Aloo (Potatoes) for Chaat

This is the 4th installment in my 5 part series on the fundamentals of Indian Street/Snack Foods. The first was Dhaniya (Coriander) Chutney, the second was Imli (Tamarind) Chutney, and the third was Dry Kala Chana (Black Chickpeas). Be sure to check those out if you are planning on making any kind of chaat at home =). 

This recipe for Aloo (pronounced Ah-loo, which means Potatoes) is a super simple one, but its worth devoting a post to since it is such a fundamental part in almost every vegetarian Indian Street food. You will find these potatoes being used in anything from Pani Puri (pictured above) to bhel puri to many other things.  Potatoes are really, really important for Indian vegetarians. You will frequently see potatoes being used to provide a lot of weight to vegetarian foods. So this will definitely not be the last time you see me post an Indian recipe with potatoes.

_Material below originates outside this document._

First-principles data

- amorphous phase of InGaZnO4 (270 K/ps quench), In atom (bonded to 5 O at 2.07 to 2.33 Å) (the higher in coupling of 2 such), sample 4, generated by quenching, no defect introduced: r2SCAN with semicore states (remark: such values missed their lab check, which had only other elements; a learned potential made the glass) nuclear quadrupole interaction constant C_Q(¹¹⁵In) 470 MHz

For this particular application, often you will see people only use straight boiled potatoes that have been either chopped or mashed, but I find that to be pretty bland. I like to take my potatoes one step further my lightly sautéing and seasoning. I feel like it really helps the texture and the flavor of the potatoes. My husband grew up in India where street food was easily accessible, not including the fact that in his family there are some very talented cooks, so his exposure to the most authentic versions of foods like this is much higher than mine. With these potatoes I received his seal of approval! At least once every couple of weeks he asks if I can make either bhel or pani puri for him, and these potatoes always play a large role in both of those dishes. 

If you are planning to make any kind of chaat/street food I hope you will give my version a try! Let me walk you through how simple it is to prepare the potatoes this way! =)

You can consider this more of a walk-through of a technique. I just used 3 potatoes so I could show you properly how to make this, but you will need to adjust all the measurements based on how much quantity you need. 

So first we start with our potatoes. I happened to use potatoes that had been sitting in my cabinet for a little while and since they are organic, they do tend to sprout after a couple of weeks. This does not mean they are bad. I just rub off the sprouts. Continue to use the potatoes as I would. I debated retaking all these pictures with “fresh” potatoes, but then where is the honesty in that? I am a home-cook, and I try not to waste. If you have potatoes that have begun to sprout don’t throw them out, they are still good and useable. 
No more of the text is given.